Deputy attorney general Rahmatullah Nazari said his investigations showed that 35 people, including former executives, were involved in the fraud that pushed the institution to the point of collapse in 2010.
The investigations were over and the suspects had been referred to a special tribunal set up by President Hamid Karzai’s order to deal with the case, he said at the weekend.
The attorney general’s office was demanding that the alleged culprits — including a former central bank governor now living in the United States — be punished and fined.
He did not name all the suspects, but said about 14 were now living abroad.
Renamed ‘New Kabul Bank’, the country’s largest private lender was bailed out by Karzai’s administration after its former bosses failed to return $900 million they had secretly taken in off-book loans.
Nazari said that if assets seized from the bank’s former bosses and shareholders — including properties in Dubai — fetched good prices they could raise more than $600 million.
Among the shareholders is a brother of Karzai, Mahmood Karzai, and the brother of his vice president Marshal Mohammad Qasim Fahim.
Nazari said the president’s brother had paid back his debts but a dispute over his shares in the bank had yet to be cleared by a government-run anticorruption body.
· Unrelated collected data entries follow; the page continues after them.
[our DFT code (r2SCAN)] Pt(100)/MgO/NiO/MgO stack at +2% strain: surface work function = 3.28 eV, E_ord = 128 meV, stress in the film = -4.92 N/m, work of separation = 1.03 J/m2
[our DFT code (r2SCAN)] Ag(100)|MgO|NiO: surface work function = 3.87 eV, E_ord = 107 meV, stress in the film = 4.34 N/m, work of separation = 0.601 J/m2
[our DFT code (r2SCAN)] Pd(100)|MgO|NiO|MgO at −0.68% strain: surface work function = 3.29 eV, E_ord = 83.4 meV, stress in the film = -21.7 N/m, work of separation = 1.02 J/m2
[our DFT code (r2SCAN)] Ag(100)|NiO|NiO|NiO at −0.4% strain: surface work function = 3.80 eV, E_ord = 134 meV, stress in the film = 3.86 N/m, work of separation = 0.986 J/m2
[VASP (PBE+U)] Ag(100)|MgO|NiO|ZnO at −1.5% strain: surface work function = 3.44 eV, E_ord = 59.9 meV, work of separation = 0.337 J/m2
[our DFT code (PBE)] Au(100)|MgO|MgO|MnO at −2% strain: surface work function = 3.50 eV, E_ord = -52.4 meV, work of separation = 1.50 J/m2
[VASP (PBE+U)] MnO film on Mo(100) with a ZnO buffer layer: surface work function = 2.79 eV, E_ord = 12.0 meV, stress in the film = -0.724 N/m, work of separation = 3.03 J/m2
[spin-polarised PBEsol] strained Rh/Ni2/Co1/Re1 heterostructure (ε = −0.5%): surface work function = 5.50 eV, ideal work of separation of the cap layer = 7.07 J/m2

Computed values

| Formula | Space group | experiment | Functional | Bulk elastic modulus [GPa] |
|---|---|---|---|---|
| Al3Ga2N6Sc | P3m1 | - | DFT (PBE) | 174 |
| BaMgO6Ti2 | Pmm2 | - | MACE-MPA-0+D3(BJ) (machine-learned potential) | 60 |
| Mn3Co3Ni4 | P4mm | - | MACE-MPA-0 (machine-learned potential) | 129 |
| HfO8Si2Zr | I-4m2 | - | MACE-MPA-0 (machine-learned potential) | 207 |
| Rb2Cs2PBr | R-3m | - | PET-MAD-S 1.6 (machine-learned potential) | 9 |
| ZnTe | F-43m | bulk modulus 50.9 GPa | PBEsol+D3(BJ) | 56 |
| HfTi2CN2 | P3m1 | - | PET-OMat-S (machine-learned potential) | 252 |
| N2SiZn | R3m | - | MACE-MPA-0 (machine-learned potential) | 163 |
| MoS2Te2W | P-6m2 | - | DFT-LDA | 56 |
| GeHfO4 | P-421m | GeHfO4 (I41/a): bulk modulus 242 GPa (high-pressure angle-dispersive powder X-ray diffraction) | DFT (PBEsol) | 223 |
| Mn3Rh3Sn2 | P4mm | - | PET-OMat-S (machine-learned potential) | 96 |
| CuLiO | Cmme | - | DFT (PBE) | 65 |
| TaNb5P6 | Pmm2 | - | PET-OMAD-S (machine-learned potential) | 178 |
| AgCo9 | Amm2 | - | PET-OMat-S (machine-learned potential) | 162 |
| AgAlCs2I6 | P4/mmm | - | PET-OMAD-S (machine-learned potential) | 20 |
| ordered Sn0.2Si0.8C | R3m | - | GFN1-xTB (tight binding) | 200 |
| Sn | Pm-3m | Sn (β, I41/amd): bulk modulus 58.2 GPa (293 K) | DFT (PBEsol) | 55 |
| Al4BiSb3 | P-4m2 | - | SevenNet-0+D3(BJ) (machine-learned potential) | 53 |
| NbO4V | Pmma | - | MACE-MPA-0 (machine-learned potential) | 94 |
| Ge2N2O | Cmc21 | - | MACE-MPA-0 (machine-learned potential) | 81 |
| BiNb6Sb | Pm-3 | - | PET-MAD-S 1.6 (machine-learned potential) | 148 |
| HfO4W | P4/mmm | - | SevenNet-0 (machine-learned potential) | 200 |
| MgO2Pb | P4mm | - | PBE+D3(BJ) | 38 |
| ZnSiO3 | Pnma | ZnSiO3 (ilmenite): bulk modulus 216 GPa (K' assumed 4, static compression XRD) | DFT (PBEsol) | 264 |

He refused to give details.
In April, the central bank announced plans to sell the Kabul Bank in June. “The plan is to sell it back to the private sector in June,” central bank governor Noorullah Delawari said.
Delawari said another option was for half the shares to be sold to turn the bank into a joint-venture between the government and the private sector.
The sale would take place through a tender process, the central bank chief added.
The Kabul Bank scandal prompted the International Monetary Fund to temporarily suspend hundreds of millions of dollars of international aid to Afghanistan.